Are you wondering how and why intelligence and sensitivity fit together?
Imagine a computer with thousands, nay, millions of input channels. It needs a pretty big processor to handle all that incoming data, right? Well, the same goes for your mind.
This computer is, in fact, you.
Every second, oodles of data comes into your experience.
Your eyes, ears, nose, tongue, and skin all sense what’s going on in your environment.
Your internal sensors give you data on temperature, thirst, hunger, balance, fatigue/energy levels, and much more besides.
Your mind is busy sensing mental events: thoughts, images, fantasies, memories. (Never thought of your mind as a sense before? It’s a Buddhist idea, and a jolly good one at that.) Your mind also has the busy task of processing the data from all these senses.
With sensitive senses, you have high sensitivity.
What’s High Sensitivity?
You sense a lot of things, perhaps at levels that other people don’t notice. You can hear sounds that others miss. You spot unevenness in a painted wall. You feel tiny cold draughts at 20 paces.
If you’re sensitive, you have much more information to process than your average person.

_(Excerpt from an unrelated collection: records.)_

Computed values

compound, symmetry, system, functional, remark, result
Sb4Te3, R-3m, -1.5% uniaxial strain along [11-20], PBEsol, -, "total energy per atom referenced to zero strain 1.205 meV per atom; σ (uniaxial, tension positive) -0.783 GPa"
tetragonal ErIrSi₃, I4mm, +1.6% uniaxial deformation along [001], SevenNet-l3i5 (machine-learned potential), -, "total energy per atom referenced to zero strain 1.157 meV per atom; σ (uniaxial, tension positive) 1.350 GPa"
hexagonal HfZrB₄, P6/mmm, -1% (101̄0) biaxial strain, PET-OMat-S (machine-learned potential), -, total energy per atom referenced to zero strain 3.860 meV per atom; mean biaxial stress (tension positive) -6.262 GPa
AlSe, -, "two-dimensional (2D) nanosheet, isotropic in-plane strain of -1%", rev-vdW-DF2, -, "total energy per atom referenced to zero strain 1.821 meV per atom; average in-plane stress σ2D (+ tensile, − compressive) -0.981 N/m"
tetragonal In₅CN₄, I4/m, +2.25% (110) biaxial strain, GFN1-xTB (tight binding), -, total energy per atom referenced to zero strain 10.76 meV per atom; mean biaxial stress (tension positive) 5.048 GPa
orthorhombic Ti₂Cu₃Ag₃, Pmm2, +2.4% (001) biaxial strain, MACE-MPA-0 (machine-learned potential), -, total energy per atom referenced to zero strain 9.507 meV per atom; mean biaxial stress (tension positive) 3.957 GPa
monoclinic YScNb₃C₄, Cm, +2.4% biaxial (001) strain at constant perpendicular cell length, PET-OMAD-S (machine-learned potential), -, total energy per atom referenced to zero strain 20.90 meV per atom; mean biaxial stress (tension positive) 9.810 GPa
cubic HfZrIr₆B, F4̄3m, +1.5% (001) biaxial strain, SevenNet-0 (machine-learned potential), -, total energy per atom referenced to zero strain 6.529 meV per atom; mean biaxial stress (tension positive) 4.600 GPa
orthorhombic Na₄Si₃Ge, Pmm2, +1% biaxial (010) strain at constant perpendicular cell length, PET-OMAD-S (machine-learned potential), -, total energy per atom referenced to zero strain 1.321 meV per atom; mean biaxial stress (tension positive) 0.867 GPa
trigonal Mg₂CdZnS₄, P3m1, -1.2% (0001) biaxial strain, MACE-MPA-0 (machine-learned potential), -, total energy per atom referenced to zero strain 2.141 meV per atom; mean biaxial stress (tension positive) -1.249 GPa
orthorhombic Y₅ScGa₂O₂, Amm2, +3% shear deformation between [010] and [100], PET-OMAD-S (machine-learned potential), -, total energy per atom referenced to zero strain 2.867 meV per atom; shear component of the stress tensor 1.564 GPa
rhombohedral BaTa₂As₂O₁₁, R3̄m, +1.5% shear deformation between [11̄00] and [112̄0], r2SCAN, -, total energy per atom referenced to zero strain 0.708 meV per atom; shear component of the stress tensor 0.859 GPa
Ca2MnSbO6, C2/m, +2.4% shear strain between [001] and [010], PET-OMat-S+D3(BJ) (machine-learned potential), not the ground state, total energy per atom referenced to zero strain 1.625 meV per atom; shear component of the stress tensor 1.782 GPa
orthorhombic SrPb₄Se₄S, Immm, -1% (100) biaxial strain, PET-MAD-S 1.6 (machine-learned potential), -, total energy per atom referenced to zero strain 1.579 meV per atom; mean biaxial stress (tension positive) -0.901 GPa
triclinic Ag₅Al₄, P1̄, +1.5% axial strain along [001] at fixed cross-section, EAM (force field), -, "total energy per atom referenced to zero strain 1.644 meV per atom; σ (uniaxial, tension positive) 1.996 GPa"
rhombohedral CoNi₄, R3̄m, +2.4% uniaxial deformation along [0001], SevenNet-l3i5 (machine-learned potential), -, "total energy per atom referenced to zero strain 6.489 meV per atom; σ (uniaxial, tension positive) 7.985 GPa"
tetragonal Pd₂Pt₂Al, I4/mmm, +2% uniaxial deformation along [100], MACE-MPA-0 (machine-learned potential), -, "total energy per atom referenced to zero strain 2.262 meV per atom; σ (uniaxial, tension positive) 2.257 GPa"
monoclinic Nb₂Co₇, C2/m, +0.8% (100) biaxial strain, MACE-MPA-0 (machine-learned potential), -, total energy per atom referenced to zero strain 1.295 meV per atom; mean biaxial stress (tension positive) 2.045 GPa
rutile MgF2, P42/mnm, -3% biaxial strain in the (001) plane, CHGNet 0.3.0 (machine-learned potential), -, total energy per atom referenced to zero strain 10.47 meV per atom; mean biaxial stress (tension positive) -5.077 GPa
rhombohedral Sr₃BiO₆, R3̄, -1% uniaxial deformation along [0001], PBEsol, -, "total energy per atom referenced to zero strain 0.550 meV per atom; σ (uniaxial, tension positive) -0.885 GPa"
monoclinic Sr₃Hg₂P₄, C2/m, +3% (010) biaxial strain, vdW-DF3-opt2, -, total energy per atom referenced to zero strain 12.70 meV per atom; mean biaxial stress (tension positive) 2.733 GPa
monoclinic NaTiSe₄, P2₁/c, +1% (010) biaxial strain, PET-MAD-S 1.6 (machine-learned potential), -, total energy per atom referenced to zero strain 0.808 meV per atom; mean biaxial stress (tension positive) 0.537 GPa
tetragonal Pu₃Al, P4mm, +1.2% (001) biaxial strain, PET-OMat-S (machine-learned potential), -, total energy per atom referenced to zero strain 1.410 meV per atom; mean biaxial stress (tension positive) 0.929 GPa
PdN2F14, I4/m, +4.5% biaxial strain in the (001) plane, PET-OMAD-S+D3(BJ) (machine-learned potential), -, total energy per atom referenced to zero strain 2.720 meV per atom; mean biaxial stress (tension positive) 0.656 GPa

You need a bigger processor – i.e. a higher level of general intelligence – to do this. Maybe your sensitivity led to you developing higher processing powers – your high intelligence.
Some people have the sensitivity, and the intelligence, but not the methods of how to manage and use your intelligence to handle your sensory experience.
This is especially the case if you have strong emotions, but you don’t have the strong emotion-processing skills to match the strength and intensity of your emotions.
You’ll have trouble moderating your emotions, swinging quickly between extremes. You’ve probably been told to ‘Stop over-reacting!‘ You’ve probably been described as “too much, too sensitive, too intense, too [insert word of choice/put-down here]” and this is grossly unfair.
Yes, you’re sensitive, but not too much.
The world needs sensitive people.
Where sensitivity gets a bad rap is when it’s labelled as ‘over-sensitive.’
Finding out whether you’re innately sensitive, or you’ve lived though stuff that has left reactive triggers (i.e. trauma) in you, is immensely useful.
Sensitivity is about how you’re wired. Being ‘over-sensitive’ to events and experiences is about what you’ve experienced before and the marks it’s left on you.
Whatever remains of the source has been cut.